One thing to consider in your counting is that the Account View Adapter needs to have an understanding in common with Accounts, and an understanding in common with Transfers, in order to understand the state information contained within the events to produce the view (the Account View Reader does not need this shared understanding, because it is just copying the data from the view store).
Udi Dahan has some interesting things to say about service boundaries; in particular, that you preserve loose coupling among your services by limiting the amount of data publicly shared by your services.
My application of his guideline to this diagram tells me that the Account View and the two aggregates must be part of the same boundary, because they all have access to the data which is private to this service.
Of course, you could still design these four service components separately, if you are careful to preserve backwards compatible changes to the event schema.
It's clear there are four microservices, but I don't understand becouse the "command side" microservices don't have their own database.

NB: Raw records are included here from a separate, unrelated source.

Simulation summary

HoH2 (holmium dihydride) (Fm-3m, no. 225), (110)-oriented surface, outermost layer HoH2, subsurface HoH2
functional: r2SCAN
outward relaxation of surface Ho atoms relative to the slab center: -0.20 Å
outward relaxation of surface H atoms relative to the slab center: 0.08 Å

C7H6NNaO3S2 (P212121), (001) surface, ending in H over CH
functional: r²SCAN+rVV10
outward relaxation of surface H atoms relative to the slab center: 0.05 Å

(101)-oriented Al4Nb2Y surface (I4/mmm, no. 139), outermost layer half a layer of Y, subsurface Nb
functional: r2SCAN
outward relaxation of surface Y atoms relative to the slab center: -0.27 Å

YCo2Si (Cmcm), (100) surface, ending in YCo2Si over YCo2Si
functional: r2SCAN
outward relaxation of surface Y atoms relative to the slab center: -0.07 Å
outward relaxation of surface Si atoms relative to the slab center: 0.04 Å

Y3Zn4Si4 (Immm), (010) surface, ending in Y3Zn4Si4 over Y3Zn4Si4
functional: r2SCAN
outward relaxation of surface Si atoms relative to the slab center: 0.02 Å

(001)-oriented AgBaGe2In surface (I-4m2, no. 119), outermost layer half a layer of Ba, subsurface Ge
functional: r2SCAN
outward relaxation of surface Ba atoms relative to the slab center: -0.21 Å

CuCrO2 (cuprous chromite) (P63/mmc, no. 194), (10-10)-oriented surface, outermost layer CuO2, subsurface 2 Cr
functional: r²SCAN+U
outward relaxation of surface O atoms relative to the slab center: -0.07 Å
outward relaxation of surface Cu atoms relative to the slab center: -0.14 Å

(100)-oriented Ba2NaO6Os surface (Fm-3m, no. 225), outermost layer half a layer of Ba, subsurface O
functional: r2SCAN
outward relaxation of surface Ba atoms relative to the slab center: -0.46 Å

(010)-oriented F10NbSb surface (P-1, no. 2), outermost layer F, subsurface F and F
functional: r²SCAN+rVV10
outward relaxation of surface F atoms relative to the slab center: 0.04 Å

alpha-YSF (P4/nmm), (100) surface, ending in YSF over YSF
functional: r2SCAN
outward relaxation of surface Y atoms relative to the slab center: -0.08 Å
outward relaxation of surface S atoms relative to the slab center: 0.07 Å
outward relaxation of surface F atoms relative to the slab center: 0.90 Å

HfS3 (hafnium trisulfide) (Cmcm, no. 63), (130)-oriented surface, outermost layer S, subsurface S and HfS
functional: r²SCAN+rVV10
outward relaxation of surface S atoms relative to the slab center: 0.03 Å

(103)-oriented Au2Ge2Nd surface (I4/mmm, no. 139), outermost layer Au, subsurface Ge
functional: r2SCAN
outward relaxation of surface Au atoms relative to the slab center: -0.42 Å

Tl3AsO4 (P63), (13-40) surface, ending in half a plane of Tl2O2 over 2 Tl, AsO3, half a plane of Tl2O2 and 2 Tl
functional: r2SCAN
outward relaxation of surface O atoms relative to the slab center: -0.13 Å
outward relaxation of surface Tl atoms relative to the slab center: -0.17 Å

Sc3ZnN (Pm-3m), (111) surface, ending in half a plane of N over Sc3Zn
functional: r2SCAN
outward relaxation of surface N atoms relative to the slab center: -0.36 Å

(10-11)-oriented BiSbY2 surface (R-3m, no. 166), outermost layer half a layer of Sb, subsurface Y
functional: r²SCAN+rVV10
outward relaxation of surface Sb atoms relative to the slab center: 0.02 Å

(001)-oriented CdHK2S4Sb surface (P-1, no. 2), outermost layer H, subsurface S, K and Cd
functional: r²SCAN+rVV10
outward relaxation of surface H atoms relative to the slab center: -0.08 Å

(110)-oriented HfSi2Zr2 surface (P4/mbm, no. 127), outermost layer half a layer of Hf, subsurface Zr
functional: r2SCAN
outward relaxation of surface Hf atoms relative to the slab center: -0.15 Å

(011)-oriented CaO5Si2 surface (P-1, no. 2), outermost layer Si, subsurface O
functional: r2SCAN
outward relaxation of surface Si atoms relative to the slab center: -1.46 Å

(100)-oriented Ga2La3Rh4Si2 surface (Immm, no. 71), outermost layer Ga2La3Rh4Si2, subsurface Ga2La3Rh4Si2
functional: r2SCAN
outward relaxation of surface La atoms relative to the slab center: -0.10 Å
outward relaxation of surface Ga atoms relative to the slab center: 0.23 Å
outward relaxation of surface Si atoms relative to the slab center: -0.03 Å

Cu2MgV2O8 (P21/c), (001) surface, ending in O over Mg
functional: r2SCAN
outward relaxation of surface O atoms relative to the slab center: -0.15 Å

(130)-oriented CuLaSe3Sr surface (Cmcm, no. 63), outermost layer Cu, subsurface SrSe
functional: r²SCAN+rVV10
outward relaxation of surface Cu atoms relative to the slab center: -0.53 Å

(011)-oriented Cs3MnO3 surface (P-1, no. 2), outermost layer Cs, subsurface Cs and Cs
functional: r²SCAN+U
remark: The ionisation energy lies outside the usual range, so it may be wrong
outward relaxation of surface Cs atoms relative to the slab center: 0.00 Å

(010)-oriented CS2Sc3 surface (Immm, no. 71), outermost layer CS2Sc3, subsurface CS2Sc3
functional: r2SCAN
outward relaxation of surface C atoms relative to the slab center: -0.20 Å
outward relaxation of surface S atoms relative to the slab center: 0.17 Å

(10-10)-oriented GeMn2 surface (P-62m, no. 189), outermost layer Mn, subsurface Ge, Mn and GeMn2
functional: r2SCAN
outward relaxation of surface Mn atoms relative to the slab center: -0.13 Å

Nb5N6 (P63/mcm), (10-12) surface, ending in N over Nb, N and Nb
functional: r2SCAN
outward relaxation of surface N atoms relative to the slab center: -0.05 Å

(001)-oriented β-YF3-type ytterbium fluoride surface, outermost layer 2 F, subsurface F
functional: r2SCAN
outward relaxation of surface F atoms relative to the slab center: 0.32 Å

(010)-oriented wurtzite-derived Mg2N3Sb surface, outermost layer Mg2N3Sb, subsurface Mg2N3Sb
functional: r2SCAN
outward relaxation of surface Sb atoms relative to the slab center: -0.23 Å
outward relaxation of surface N atoms relative to the slab center: -0.06 Å
outward relaxation of surface Mg atoms relative to the slab center: -0.22 Å

(101)-oriented Au4V surface (I4/m, no. 87), outermost layer Au, subsurface Au and V
functional: r2SCAN
outward relaxation of surface Au atoms relative to the slab center: -0.07 Å

(010)-oriented Se4Sn3Sr surface (Cmmm, no. 65), outermost layer half a layer of Sn2Se2, subsurface SrSnSe2
functional: r²SCAN+rVV10
outward relaxation of surface Sn atoms relative to the slab center: -0.45 Å
outward relaxation of surface Se atoms relative to the slab center: -0.06 Å

(001)-oriented Cu3SbSe4 surface (I-42m, no. 121), outermost layer half a layer of Cu, subsurface 2 Se
functional: r2SCAN
outward relaxation of surface Cu atoms relative to the slab center: -1.19 Å

TmPtAl (Pnma), (101) surface, ending in TmPt over Tm
functional: r2SCAN
outward relaxation of surface Pt atoms relative to the slab center: -0.26 Å
outward relaxation of surface Tm atoms relative to the slab center: -0.08 Å

(0001)-oriented As3FO12Sr5 surface (P63/m, no. 176), outermost layer half a layer of Sr, subsurface 3 O
functional: r2SCAN
outward relaxation of surface Sr atoms relative to the slab center: -0.27 Å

You could view those two microservices as having distinct logical event stores that happen to be the same physical store. There's some potentially headache involved if you decide that one of those logical stores needs to be migrated, but aggregate event streams are isolated from each other, so you don't need to worry to much about coupling between accounts and transfers.
And how should be the EventStore db? Single table? One table for each service ?
A typical relational schema for an event store will treat the event itself as a blob, and expose some of the meta data (the eventId, for instance) so that it can be joined with other tables. So a generic store probably looks like one table to hold the events, and another table to hold event streams. There are some links to discussions of relational schemas in storing events when using event sourcing.
If you wanted to partition/shard the schema that into multiple physical tables, you could do that too.
There are also non-relational stores that you might use. If you look into the details of Event Store (which is open source), you can learn a lot about how to implement a store.
Or you can just treat it as a black box.